20[Tax on short-term capital gains in certain cases.
111A. (1) Where the total income of an assessee includes any income chargeable under the head “Capital gains”, arising from the transfer of a short-term capital asset, being an equity share in a company or a unit of an equity oriented fund and—
(a) the transaction of sale of such equity share or unit is entered into on or after the date on which Chapter VII of the Finance (No. 2) Act, 2004 comes into force; and
(b) such transaction is chargeable to securities transaction tax under that Chapter,
the tax payable by the assessee on the total income shall be the aggregate of—
(i) the amount of income-tax calculated on such short-term capital gains at the rate of 21[fifteen] per cent; and
(ii) the amount of income-tax payable on the balance amount of the total income as if such balance amount were the total income of the assessee:
Provided that in the case of an individual or a Hindu undivided family, being a resident, where the total income as reduced by such short-term capital gains is below the maximum amount which is not chargeable to income-tax, then, such short-term capital gains shall be reduced by the amount by which the total income as so reduced falls short of the maximum amount which is not chargeable to income-tax and the tax on the balance of such short-term capital gains shall be computed at the rate of ten* per cent.
(2) Where the gross total income of an assessee includes any short-term capital gains referred to in sub-section (1), the deduction under Chapter VI-A shall be allowed from the gross total income as reduced by such capital gains.
(3) Where the total income of an assessee includes any short-term capital gains referred to in sub-section (1), the rebate under section 88 shall be allowed from the income-tax on the total income as reduced by such capital gains.

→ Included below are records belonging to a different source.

C2H6 adsorbed on α-cristobalite SiO2(101) with 4.9 single silanols per nm², coverage 0.61 per nm², intact / r²SCAN+rVV10 / E_def,surf 0.00 eV / E(adsorbate in adsorbed geometry) − E(relaxed free adsorbate) 0.00 eV / interaction energy of the strained adsorbate and surface in the distortion/interaction analysis -0.25 eV / adsorption energy contribution from nonlocal vdW correlation -0.16 eV
SiH(NMe2)3 adsorbed on bare Si(100), with buckled dimers (p(2×2)), molecular adsorption, coverage 0.85 nm⁻² / r²SCAN+rVV10 (remark: at best metastable, as a reacted form is lower in r2SCAN+rVV10) / E_def,surf 0.70 eV / E(adsorbate in adsorbed geometry) − E(relaxed free adsorbate) 1.02 eV / interaction energy of the strained adsorbate and surface in the distortion/interaction analysis -3.85 eV / adsorption energy contribution from nonlocal vdW correlation -0.70 eV
Te(tBu)2 adsorbed on hydroxylated α-Al2O3(0001), with 15.3 bridging OH per nm², molecular adsorption, coverage 0.73 nm⁻² / r²SCAN+rVV10 / E_def,surf 0.05 eV / E(adsorbate in adsorbed geometry) − E(relaxed free adsorbate) 0.02 eV / interaction energy of the strained adsorbate and surface in the distortion/interaction analysis -0.90 eV / adsorption energy contribution from nonlocal vdW correlation -0.50 eV
atomic O adsorbed on Ge(100)-(2×1), with one H on each dimer atom, coverage 0.78 per nm² / r²SCAN+rVV10 (remark: at best metastable, as a reacted form is lower in r2SCAN+rVV10; a bond of the surface opens) / E_def,surf 1.00 eV / interaction energy of the strained adsorbate and surface in the distortion/interaction analysis -6.31 eV / adsorption energy contribution from nonlocal vdW correlation -0.06 eV / change in zero-point vibrational energy on adsorption 0.08 eV / maximum harmonic frequency of the adsorbate 793 1/cm
Sn(NMe2)4 adsorbed on bare TiN(100), molecular adsorption, coverage 0.86 nm⁻² / r²SCAN+rVV10 (remark: at best metastable, as a reacted form is lower in r2SCAN+rVV10) / E_def,surf 0.13 eV / E(adsorbate in adsorbed geometry) − E(relaxed free adsorbate) 0.32 eV / interaction energy of the strained adsorbate and surface in the distortion/interaction analysis -1.86 eV / adsorption energy contribution from nonlocal vdW correlation -0.89 eV
BH3 adsorbate on a hydroxylated monoclinic ZrO2(-111) surface with a bridging OH coverage of 4.5 per nm², molecular adsorption, coverage 0.75 nm⁻² / r²SCAN+rVV10 (remark: a bond of the surface opens) / E_def,surf 0.42 eV / E(adsorbate in adsorbed geometry) − E(relaxed free adsorbate) 1.18 eV / interaction energy of the strained adsorbate and surface in the distortion/interaction analysis -3.83 eV / adsorption energy contribution from nonlocal vdW correlation -0.21 eV / change in zero-point vibrational energy on adsorption 0.16 eV / maximum harmonic frequency of the adsorbate 2447 1/cm
SiH4 on AlN(0001) with 0.75 F per top Al atom, molecular adsorption, coverage 1.00 nm⁻² / r²SCAN+rVV10 (remark: the slab has an unscreened polarization field; a bond of the surface opens) / E_def,surf 0.51 eV / E(adsorbate in adsorbed geometry) − E(relaxed free adsorbate) 0.12 eV / interaction energy of the strained adsorbate and surface in the distortion/interaction analysis -1.47 eV / adsorption energy contribution from nonlocal vdW correlation -0.15 eV / change in zero-point vibrational energy on adsorption 0.07 eV / maximum harmonic frequency of the adsorbate 2328 1/cm
C2H4 adsorption on clean P4_2/mnm SnO2(110), molecular adsorption, coverage 0.78 nm⁻² / r²SCAN+rVV10 / E_def,surf 1.29 eV / E(adsorbate in adsorbed geometry) − E(relaxed free adsorbate) 2.61 eV / interaction energy of the strained adsorbate and surface in the distortion/interaction analysis -5.59 eV / adsorption energy contribution from nonlocal vdW correlation -0.27 eV / change in zero-point vibrational energy on adsorption 0.14 eV / maximum harmonic frequency of the adsorbate 3112 1/cm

Explanation.—For the purposes of this section, the expression “equity oriented fund” shall have the meaning assigned to it in the Explanation to clause (38) of section 10.]
As you all can read from above, the lower rate of 10% can be availed due to drafting error in law.
This has been picked up from Taxman Income Tax Act.
I dont have the bare act. It is requested to CA club members to verify this as this is a very important clause in which error has been amde.
I illustrate with Example
All other income except STCG under 111A is say 179999 for normal Individual, exemption limit now 180000
STCG under 111A can be any amount from Rs. 1 to infinite figures which will be then taxed at 10% due to this errrror
For me this is not the intention of Law , this benefit should not be taken by anyone.
But legally this can be used.
I am not a lawyer to contest this issue.